The form of democracy Westendorp and his cohorts are bringing to Bosnia is a version Leonid Brezhnev would have loved. Indeed, the ouster of a duly elected president was hardly the first authoritarian step taken by the High Representative or his NATO backers. Westendorp had previously removed lower level officials in both the Serb republic and the Muslim-Croat federation when they tried to criticize or otherwise resist the enlightened nation-building crusade. More than a year ago, NATO forces shut down radio stations that opposed the peacekeeping mission, and international authorities have routinely struck hard-line nationalist candidates from ballots, often on utterly flimsy grounds. Merely displaying the image of former Bosnian Serb president Radovan Karadzic can earn a candidate a ban. So can giving a media interview or making a campaign appearance during the “news blackout” period that the international authorities impose prior to elections.

Even the voter registration lists have been manipulated to increase the likelihood of the results desired by the intervening powers. Many of the voters who cast ballots for candidates in the Bosnian Serb republic, for example, are Muslim refugees who fled during the civil war, do not now live in the Serb republic and have little prospect of ever doing so again. More than 20 percent of the representatives in the parliament owe their seats to the existence of such “rotten borough” electoral precincts. That system would be akin to having Palestinian exiles, who left during the 1948 war, vote in Israel’s elections.

One ought to ponder what unintended lessons such arbitrary actions are teaching the people of Bosnia about democratic principles. After their experiences at the hands of Westendorp and his associates, they might be excused for regarding Western rhetoric about the virtues of democracy as nothing more than hypocritical blather.

Westendorp’s trampling of democratic electoral norms is merely one manifestation of how far the international nation builders are willing to go in their frantic effort to preserve the fantasy of a viable Bosnian state. The High Representative has imposed his choice for Bosnia’s currency, flag, national anthem and auto license plates. Even the most ardent nation builders ought to ask: What kind of a country is it when the people living there cannot even decide on such things as a national anthem or the design of the national currency or flag? Nations are built from within; they cannot be imposed by foreign officials, however well-meaning.

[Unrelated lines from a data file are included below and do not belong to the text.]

Computed values

Calculations on V<sub>9</sub>Nb<sub>2</sub> (#12) with r2SCAN yield a V-site bond length averaged over the 8 nearest neighbours of 2.637 angstrom.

{"compound": "Ta2W5Nb", "space_group": "I4/mmm, no. 139", "method": "HSE06", "bulk modulus K [GPa]": 281}
{"compound": "Al2Ge2O7", "space_group": "C2/m, no. 12", "method": "HSE06", "theoretical E_gap [eV]": 5.74}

DFT results

## Fm-3m AgBr(100) on P4/nmm BaHfN2(001)
r²SCAN+rVV10 results
W_sep: 1.20 J/m2
minimum interfacial distance: 2.26 angstrom
interface dipole potential: 4.13 eV

## monolayer PbO stacked on monolayer InSe
HSE06 with r²SCAN's spin-orbit shift results
computed band gap Eg of InSe: 2.39 eV
computed band gap Eg of PbO: 3.56 eV

## Fm-3m NaCl(100) on P-43m Cu3TaSe4(100)
r²SCAN+rVV10 results
minimum interfacial distance: 2.44 angstrom

## Si/Si0.71875Ge0.15625Sn0.125 heterojunction, strained to Si0.21875Ge0.78125 (001)
HSE06+SOC results
ΔEc (Si0.71875Ge0.15625Sn0.125 relative to Si): 0.399 eV
ΔEv (Si relative to Si0.71875Ge0.15625Sn0.125): -0.199 eV
computed band gap Eg of Si: 0.610 eV
computed band gap Eg of Si0.71875Ge0.15625Sn0.125: 0.809 eV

amorphous Ge72Ti12Hf10Te6 oxide
functional: r2SCAN+rVV10
remark: a learned potential made the glass
mass per unit volume: 4.414 g/cm3
modulus of elasticity: 58.8 GPa
⟨CN_cation⟩: 4.37
avg. bond length: 1.821 Å
formation energy E_f: -2.06 eV per atom

amorphous Zn0.64In0.18Sn0.18O1.27
functional: r2SCAN+rVV10
remark: a learned potential made the glass
mass per unit volume: 6.160 g/cm3
modulus of elasticity: 105 GPa
⟨CN_cation⟩: 4.76
avg. bond length: 2.046 Å
formation energy E_f: -1.65 eV per atom

amorphous Hf0.68Y0.32O1.84
functional: r2SCAN+rVV10
remark: a learned potential made the glass
mass per unit volume: 8.214 g/cm3
modulus of elasticity: 144 GPa
⟨CN_cation⟩: 6.54
avg. bond length: 2.180 Å
formation energy E_f: -3.79 eV per atom

amorphous Zn0.63Sn0.37O1.37
functional: DFT-r2SCAN
remark: a learned potential made the glass
total dielectric constant (electronic + ionic): 14.3

amorphous Ta0.73Zr0.22Al0.05O2.34
functional: DFT-r2SCAN
remark: a learned potential made the glass
total dielectric constant (electronic + ionic): 21.0

amorphous Co0.86Nb0.14
functional: DFT-r2SCAN
remark: a learned potential made the glass
mass per unit volume: 8.915 g/cm3
mean coordination number: 12.5
avg. bond length: 2.571 Å
formation energy E_f: 0.0854 eV per atom

amorphous Hf0.54Si0.27Zr0.19O2
functional: r2SCAN with HSE06's shift
remark: a learned potential made the glass
calculated Tauc gap energy ET: 5.44 eV
real part of the refractive index at 633 nm: 1.942

amorphous silicon aluminum boron oxynitride (Al/(Si+Al+B) = 0.19, B/(Si+Al+B) = 0.06, N/(N+O) = 0.12)
functional: DFT-r2SCAN
remark: a learned potential made the glass
total dielectric constant (electronic + ionic): 4.80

Calculated properties

Calculations on GaAl₃B₂N₆ [P3m1, No. 156] with PET-MAD-S 1.6 (machine-learned potential) yield a volume of 9.1 Å³/atom.

With SevenNet-l3i5 (machine-learned potential), we obtain for AlB2-type NbB₂ [P6/mmm, No. 191] a volume of 9.4 Å³/atom.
DFT results

| crystal | system | functional | lowest Te–F WBI | greatest Wiberg index W(Te–F) | Wiberg bond order between Te and the oxo ligand |
|---|---|---|---|---|---|
| [TeOF5]⁻ anion in water | octahedrally coordinated, singlet spin state | ωB97M-V/SMD//B3LYP-D4 with no outer waters | 0.49 | 0.50 | 1.07 |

Formula  Space group  System  Theory  Remark  Result
AlBN2  R3m  under biaxial strain of +0.5% in the (0001) plane  PET-MAD-S 1.6 (machine-learned potential)  -  lowest ω_opt(Γ) (< 0 if imaginary) 319.9 cm-1
zirconium disulfide  -  two-dimensional structure, uniaxial strain ε_yy = +2.4%, y in-plane and ⊥ shortest lattice vector  GFN1-xTB (tight binding)  -  lowest ω_opt(Γ) (< 0 if imaginary) 147.9 cm-1
CsN2  I4/mmm  -  LDA  -  lowest ω_opt(Γ) (< 0 if imaginary) 177.5 cm-1
SrAl2HfO6  P4/mmm  -  PBEsol  -  lowest ω_opt(Γ) (< 0 if imaginary) -219.2 cm-1
ZnTiCSe  R3m  -  PBE  -  lowest ω_opt(Γ) (< 0 if imaginary) 81.44 cm-1
CdCl2-type NiCl2  R-3m  -1% biaxial strain in the (0001) plane  vdW-DF-C09  -  lowest ω_opt(Γ) (< 0 if imaginary) 177.6 cm-1
Ti2GaP3  P-6m2  -  PET-OMat-S (machine-learned potential)  -  lowest ω_opt(Γ) (< 0 if imaginary) 102.5 cm-1
lanthanum copper oxyselenide  P4/nmm  under biaxial strain of -2% in the (001) plane  PBE  -  lowest ω_opt(Γ) (< 0 if imaginary) 65.15 cm-1; average high-frequency dielectric constant 8.069; mean long-wavelength refractive index 2.841
ZrTiN2  P4/mmm  uniaxial strain ∥ [001]: +1%, transverse dimensions constant  PET-OMat-S (machine-learned potential)  -  lowest ω_opt(Γ) (< 0 if imaginary) 213.3 cm-1
B1 zirconium nitride  -  under biaxial strain of -0.75% in the (001) plane  AM05  -  lowest ω_opt(Γ) (< 0 if imaginary) 493.4 cm-1
AgCuAl  P3m1  -  MACE-MPA-0 (machine-learned potential)  -  lowest ω_opt(Γ) (< 0 if imaginary) 77.39 cm-1
Ga5P3As2  R3m  -  PET-OMat-S (machine-learned potential)  -  lowest ω_opt(Γ) (< 0 if imaginary) 46.76 cm-1
LuPb2AsSe6  P4/mmm  -  SevenNet-0 (machine-learned potential)  -  lowest ω_opt(Γ) (< 0 if imaginary) -143.6 cm-1
Ca2OF2  Cmmm  -  PBEsol  -  lowest ω_opt(Γ) (< 0 if imaginary) 45.53 cm-1
InAlO3  R3c  -  PBE  -  lowest ω_opt(Γ) (< 0 if imaginary) 140.6 cm-1; average high-frequency dielectric constant 4.227; mean long-wavelength refractive index 2.056; extraordinary minus ordinary refractive index -0.066
BaCoSnS4  I-4  -  SevenNet-0 (machine-learned potential)  -  lowest ω_opt(Γ) (< 0 if imaginary) -43.71 cm-1
TiMoSi2  Pmm2  -  MACE-MPA-0 (machine-learned potential)  doubtful: it relaxed to a cell whose proportions differ from the given one's by over 8%  lowest ω_opt(Γ) (< 0 if imaginary) 82.94 cm-1
GeS  -  sheet, -1.5% biaxial strain in its plane  MACE-MPA-0 (machine-learned potential)  -  lowest ω_opt(Γ) (< 0 if imaginary) 83.10 cm-1
HfZrTi2N4  Pmmm  under biaxial strain of +1.6% in the (010) plane  MACE-MPA-0 (machine-learned potential)  -  lowest ω_opt(Γ) (< 0 if imaginary) 47.64 cm-1
InGaSeTe  P-6m2  -  PET-OMat-S+D3(BJ) (machine-learned potential)  -  lowest ω_opt(Γ) (< 0 if imaginary) 20.87 cm-1
ZnHgI4  P-4m2  under biaxial strain of +1.2% in the (001) plane  PBE+D3(BJ)  -  lowest ω_opt(Γ) (< 0 if imaginary) 14.65 cm-1
hexagonal cadmium sulfide  -  +1% uniaxial strain parallel to [11-20]  PBEsol  -  lowest ω_opt(Γ) (< 0 if imaginary) 43.68 cm-1
Sr3O2S  P-3m1  -  PBEsol  -  lowest ω_opt(Γ) (< 0 if imaginary) 84.73 cm-1; average high-frequency dielectric constant 4.461; mean long-wavelength refractive index 2.112; extraordinary minus ordinary refractive index -0.022
SnSi2  I-4m2  +0.8% biaxial strain in the (110) plane  PET-MAD-S 1.6 (machine-learned potential)  -  lowest ω_opt(Γ) (< 0 if imaginary) 71.98 cm-1
CaSi6N8  Imm2  -  PBEsol  -  lowest ω_opt(Γ) (< 0 if imaginary) -25.52 cm-1; average high-frequency dielectric constant 4.633; mean long-wavelength refractive index 2.152
selenium  P3_121  under biaxial strain of +1.5% in the (0001) plane  PBE+D3(BJ)  -  lowest ω_opt(Γ) (< 0 if imaginary) 121.6 cm-1
MgTaNbO6  P-421m  -0.8% uniaxial strain along [001]  PBEsol  -  lowest ω_opt(Γ) (< 0 if imaginary) -48.79 cm-1; average high-frequency dielectric constant 5.528; mean long-wavelength refractive index 2.351; extraordinary minus ordinary refractive index 0.097
BaSnSO6  F-43m  -  MACE-MPA-0 (machine-learned potential)  -  lowest ω_opt(Γ) (< 0 if imaginary) 114.4 cm-1
CoCl2  -  sheet, +2.4% biaxial strain in its plane  PBE  -  lowest ω_opt(Γ) (< 0 if imaginary) 146.7 cm-1
Sc2Nb2Al3  P6/mmm  -  PET-MAD-S 1.6 (machine-learned potential)  -  lowest ω_opt(Γ) (< 0 if imaginary) 141.5 cm-1
Lu2LaAlO6  I4/m  -  MACE-MPA-0 (machine-learned potential)  -  lowest ω_opt(Γ) (< 0 if imaginary) -266.8 cm-1
wurtzite gallium antimonide  P6_3mc  -1% uniaxial strain parallel to [11-20]  PBEsol  -  lowest ω_opt(Γ) (< 0 if imaginary) 36.74 cm-1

surface reaction CH3C(N)NCHO_ads → CH3C(N)NCO_ads + H_ads on single-crystal Cu(111) | optB88-vdW//rev-vdW-DF2 (remark: not checked against measurements) | reaction energy at infinite separation of the adsorbed species 0.55 eV
Sc(OH)2(H2O)-OSc(OH)2(H2O) (solvent: water), before any attack on the bond shown by the dash, its lowest tautomer has a proton moved | B3LYP-D4/C-PCM | interatomic distance r(Sc-O) for the bond to the departing group 2.069 Å
amorphous In-Ga-Zn oxide (In:Ga:Zn = 1:1:2), Ga atom (bonded to 4 O; 2.90 Å from the defect) at interstitial H (charge +1; as a hydroxyl; nearest metals Ga at 2.4 Å, Zn at 2.5 Å, Zn at 2.6 Å, Zn at 2.8 Å and Ga at 2.9 Å) | r2SCAN (remark: not checked against measurements; a learned potential made the glass; without the cell's charged background, about 0.2 eV higher per unit of positive charge; with the core hole its sign may differ) | ΔEB(Ga 1s, initial state) with respect to the pristine-film Ga average 0.33 eV | initial-state ΔBE(Ga 1s) vs. the same atom without the defect -0.04 eV
trigonal W2C (ditungsten carbide) (space group #162), vacancy-mediated Ni diffusion, on W's site, paired with a vacancy of W | RPBE on r2SCAN geometries (remark: not checked against measurements) | vacancy–solute binding energy, positive for attraction 0.24 eV
gas-phase reaction ZnMe(OAc) → ZnMe + OAc | a collision-limit estimate on ωB97M(2)//PBE0-D3(BJ) (remark: not checked against measurements) | upper-limit estimate of log10(k∞ / s⁻¹) at T = 200 °C -31.5 | upper-limit estimate of log10(k∞ / s⁻¹) at T = 300 °C -22.8 | upper-limit estimate of log10(k∞ / s⁻¹) at T = 400 °C -16.7
GeSi3 (space group P-4m2), Na on Ge's site, an ordered alloy | r2SCAN (remark: this charge state isn't settled; may be far off, from a poor partition) | sodium Bader net charge at a total defect charge of -1 0.79 e | sodium Bader net charge at a total defect charge of -2 0.79 e
amorphous TiO2 with 4.1 OH/nm², HfCl4 adsorbed on a full inhibitor layer of (dimethylamino)trimethylsilane (bound by SiMe3(NMe2) + H* → SiC3H9* + C2H7N; 3.4 per nm²), less one molecule per cell,, 1.46 nm² cell, gas at 10 Pa | transition-state theory on ωB97M-V//r2SCAN+rVV10 (remark: not checked against measurements; one patch of a glass that a learned potential made; with estimated vibrations) | log10 θeq of the intact molecule at 250 °C, neglecting reactions 0.0
w-GaN with 41.7% Sc on the cation sublattice, ordered as complete columns parallel to c, stress-free, Ga28Sc20N48 cell, single domain | LDA (remark: the same calculation in r2SCAN+rVV10 missed its lab check) | piezoelectric strain constant d33 18.3 pm/V | piezoelectric strain constant d31 -6.9 pm/V | piezoelectric strain constant d15 -3.5 pm/V | effective piezoelectric coefficient d33,f of a clamped film along c 9.64 pm/V
beta-silicon nitride (space group #176), Mg-Hf pair (Mg_Si–Hf_Si), charge -2, C1 but nearly Cs symmetry | HSE06 at r2SCAN's lattice | average distance between the defect Mg atom and 4 neighboring N atoms 1.935 Å
zincblende aluminum arsenide (space group #216), B substituting for As, charge -2, no free-carrier scattering | PBEsol (partly with r2SCAN force constants) + T-matrix and Boltzmann transport (remark: the same calculation in r2SCAN missed its lab check on dopants that give free carriers; the defect's scattering is probably a little low) | kL (300 K, defect conc. 1e17 cm⁻³) 70.5 W/m-K | phonon heat conductivity for 1 × 10¹⁸ defects per cubic centimetre at 300 K 69.7 W/m-K | lattice thermal conductivity κl (300 K, 1e19 defects/cm³) 63.5 W/m-K | lattice thermal conductivity at 300 K for a defect concentration of 1 × 10²⁰ cm⁻³ 41.1 W/m-K | kL (300 K, defect conc. 1e21 cm⁻³) 16.2 W/m-K
cubic C (carbon) (space group #227), substitutional Mo atom, net spin 0 μB at charge +2 and 1 μB at charge +1 | r2SCAN (remark: a lower electronic state was found; one charge would lose its carrier to a band; such barriers missed their lab check, and real ones can be far lower) | classical thermal barrier for hole capture from the 1D configuration-coordinate model, starting charge state +1 0.43 eV | nonradiative hole capture barrier in the Marcus approximation, charge state +1 before capture 0.38 eV
gas-phase reaction [Sn(OiPr)4]2 → 2 Sn(OiPr)4 | PBE0-D3(BJ) (remark: not checked against measurements) | heat of dissociation at 298 K 127.7 kJ mol⁻¹ | ΔrS(298 K, 1 bar) 218 J/(mol K)
surface reaction CH3CH(CH3)OH_ads → CH3C(CH3)OH_ads + H_ads on single-crystal W(110) | r2SCAN+rVV10//rev-vdW-DF2 (remark: not checked against measurements) | reaction energy at infinite separation of the adsorbed species -0.45 eV
diamond cubic Si (space group Fd-3m), interstitial H next to interstitial H, charge 0, nearly D2d symmetry, local vibrational mode: the 3rd highest of 4, mainly a rattling of the whole H2 molecule | HSE06 at r2SCAN's lattice | harmonic mode frequency ω (64-site supercell, Brillouin zone sampled at one point) 776 cm⁻¹
(111)-oriented rock-salt MgO/BeO superlattice, 2 and 1 cation planes in turn, stress-free, space group Pc, pseudocubic axes a ≤ b ≤ c | LDA (remark: the same calculation in PBEsol on the r2SCAN+rVV10 structure missed its lab check; the rock-salt cell is probably only metastable; the rock-salt cell is far from its ideal form; functionals give different space groups) | optical relative permittivity parallel to a 3.10 | high-frequency relative permittivity ε∞ in the b direction 3.10 | high-frequency relative permittivity parallel to the c axis 3.12
baddeleyite (zirconium dioxide), H-Nb pair (H_i–Nb_Zr), charge 0, C1 symmetry, local vibrational mode: the highest of 3, mainly a stretch of Nb-H | r2SCAN | fraction of the mode's kinetic energy localized on the defect's H atom 0.99
substitutional F at the O site in a-InGaZnO with In:Ga:Zn = 1:4:1, at an O site originally bonded to Ga at 1.87 Å, Ga at 2.10 Å, In at 2.18 Å | HSE06 (remark: a learned potential made the glass; not checked against measurements; one site in one model) | E_CBM - E(+/-) -0.92 eV
a-In-Zn-O (cation ratio In:Zn = 5:1), In atom (bonded to 5 O; 3.78 Å from the defect) at an O vacancy holding one H (charge +1; as H on metal; the missing O was bonded to 4 In and 1 Zn; nearest metals Zn at 1.9 Å, In at 2.4 Å, In at 2.6 Å, In at 2.8 Å and In at 2.8 Å) | HSE06 on r2SCAN geometries (remark: such values missed their lab check, which had only other elements; a learned potential made the glass; the sign means little, as η is near 1) | nuclear quadrupole interaction constant C_Q(¹¹⁵In) -314 MHz
amorphous multicomponent oxide with In, Ga and Zn cations in a mole ratio of 2:1:1, O atom (bonded to 2 In, 1 Ga and 1 Zn; 3.07 Å from the defect) at interstitial H (charge -1; as H on metal; nearest metals In at 1.8 Å, In at 1.9 Å, Ga at 2.8 Å, In at 3.4 Å and Ga at 3.5 Å) | r2SCAN (remark: not checked against measurements; a learned potential made the glass; usually not the lowest form at this charge; without the cell's charged background, about 0.2 eV higher per unit of positive charge; with the core hole its sign may differ) | ΔEB(O 1s, initial state) with respect to the pristine-film O average 0.08 eV | initial-state ΔBE(O 1s) vs. the same atom without the defect 0.36 eV
Gd–Sc co-doped polar o-phase ZrO2 (Pca2_1) with Gd on 3.12% and Sc on 3.12% of cation sites, compensated by vacancies on 1.56% of O sites, stress-free, one quasi-random Zr30GdScO63 cell, uniform polarization reversal with the polar and spacer layers swapping roles | LDA (remark: not checked against measurements) | transition-state energy for polarization switching, relative to the initial polar state 32.9 meV per formula unit | energy of the switched state relative to the initial state, with the dopant sites unchanged 20.4 meV per formula unit | spontaneous polarisation along c, taken as half the switched charge 50.8 μC cm⁻²
TiN (100), bare, reaction Mo(NMe2)4 → C8H23MoN4* + H* (by C-H scission, on the surface's metal atoms; Mo(NMe2)4 = tetrakis(dimethylamido)molybdenum), 1.16 nm² cell, gas at 10 Pa | transition-state theory on rev-vdW-DF2//r2SCAN+rVV10 (remark: this method missed its lab check on sticking probabilities; assumes that the H is carried off; crowded by its periodic images; other bonds change too; the path was followed in a higher electronic state) | log10 of the net rate per site in s⁻¹ at 150 °C, ignoring competing reactions 4.2 | log10 of the net rate per site in s⁻¹ at 250 °C, ignoring competing reactions 4.1 | log10 of the net rate per site in s⁻¹ at 350 °C, ignoring competing reactions 4.1 | log10 of the net rate per site in s⁻¹ at 450 °C, ignoring competing reactions 4.1
isolated system of one neutral fluorine atom and one neutral gold atom, lowest electronic state found, head-on collision, by centre-of-mass energy | scalar-relativistic Hartree-Fock (remark: not checked against measurements) | minimum interatomic separation R_min in a collision at 1 eV 1.619 Å | minimum interatomic separation R_min in a collision at 3 eV 1.526 Å | minimum interatomic separation R_min in a collision at 10 eV 1.366 Å | minimum interatomic separation R_min in a collision at 30 eV 1.178 Å | minimum interatomic separation R_min in a collision at 100 eV 0.942 Å | minimum interatomic separation R_min in a collision at 300 eV 0.721 Å
monoclinic Mo3Al8 (space group #12), Al self-interstitial, cell with β = 101° | r2SCAN (remark: not checked against measurements) | migration volume for diffusion along [100] 1.2 Å3 | Vineyard attempt frequency along a 3.2 THz | magnitude of the imaginary frequency at the saddle point for migration along a 3.5 THz
the aqueous cleavage of the Si-O bond of SiF3-OGe(OH)3 (a cluster model of SiGe's oxide) by H3PO4, 3 further explicit waters, etchant at 1 mol/L, associative path | LC-ωPBE-D3(BJ)/SMD//B3LYP-D4 (remark: this method missed its lab check) | Δ‡G at 25 °C (greatest increase from the reactants or any preceding local minimum) 34.0 kJ mol⁻¹ | decadic logarithm of the Eyring–Polanyi rate per bond in s⁻¹ at 25 °C with etchant at 1 mol dm⁻³ 6.8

[rev-vdW-DF2] rhombohedral La2TeI2 (R-3m, #166): volume = 38 Å³/atom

DFT results

compound  symmetry  case  theory  result
ZrTiC2  P-3m1  on the lattice of ZrTiN2  r2SCAN meta-GGA  electronic DOS in a window of about ±0.2 eV centered on the Fermi energy 0.146 states/eV per atom
ordered Sn₀.₂₅Ge₀.₇₅  R3m  +0.5% (0001) biaxial strain  HSE06 hybrid DFT  electronic DOS in a window of about ±0.2 eV centered on the Fermi energy 0.019 states/eV per atom
SrAg2Si2  I4/mmm  on the lattice of SrAg2Zn2  r²SCAN+rVV10  electronic DOS in a window of about ±0.2 eV centered on the Fermi energy 0.334 states/eV per atom
TiNbCuAl₅  P4/mmm  -  HSE06 hybrid DFT  electronic DOS in a window of about ±0.2 eV centered on the Fermi energy 0.479 states/eV per atom
Sc₂SiTe  R-3m  +2% (10-10) biaxial strain  r2SCAN meta-GGA  electronic DOS in a window of about ±0.2 eV centered on the Fermi energy 0.158 states/eV per atom; average v_F 5.409 10⁵ m/s; elastic strain energy 7.507 meV/atom; average in-plane stress (tensile positive) 2.566 GPa
Sr₃InO  Pm-3m  -1% (001) biaxial strain  BEEF-vdW  electronic DOS in a window of about ±0.2 eV centered on the Fermi energy 0.897 states/eV per atom; elastic strain energy 0.702 meV/atom; average in-plane stress (tensile positive) -0.397 GPa
HfNi₆Sn  P4/mmm  -  HSE06 hybrid DFT  electronic DOS in a window of about ±0.2 eV centered on the Fermi energy 0.175 states/eV per atom
Sc₂In₂C  R-3m  -  r2SCAN meta-GGA  electronic DOS in a window of about ±0.2 eV centered on the Fermi energy 0.449 states/eV per atom; Drude ħω_p (rms average over x, y and z) 4.634 eV; bare in-plane plasma frequency ω_p,ab 5.591 eV; Drude ħω_p (c-axis component) 1.384 eV; orientation-averaged ρλ product 18.33 10⁻¹⁶ Ω m²; (ρλ)_ab 12.92 10⁻¹⁶ Ω m²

The pseudo-democratic nation-building enterprise in Bosnia is international social engineering run amok. It reflects the congenital arrogance of the Clinton administration and the (mostly left-leaning) governments of Western Europe: all that is required for constructive political, social and economic change in any society is to develop a plan; hire smart, energetic officials to carry it out; and fund the scheme generously. Bosnia has been their real-world laboratory for testing those theories, and test them they have.

The evidence is mounting that the experiment is a flop. Bosnia is more ethnically segregated today than it was when the Dayton accord was signed. (Most of the refugees who have “returned home” — and it is a depressingly modest number — have gone from postwar areas in which they were in the minority to areas in which they would be in the majority.) Economically, the country is a basket case. A recent assessment of global economic freedom by a prominent Washington think tank put Bosnia 155th — right between Iran and Somalia. Nearly three-quarters of Bosnian respondents in public opinion surveys state that they will not consider voting for a candidate from another ethnic group.

Bosnia is not a viable country, and in all likelihood it never will be. Resorting to ever more desperate, undemocratic and sleazy tactics in the name of democratic nation building will not change that reality. It is a disgrace for U.S. troops to be put at risk to carry out such a futile and shameful mission. This misguided experiment should be terminated.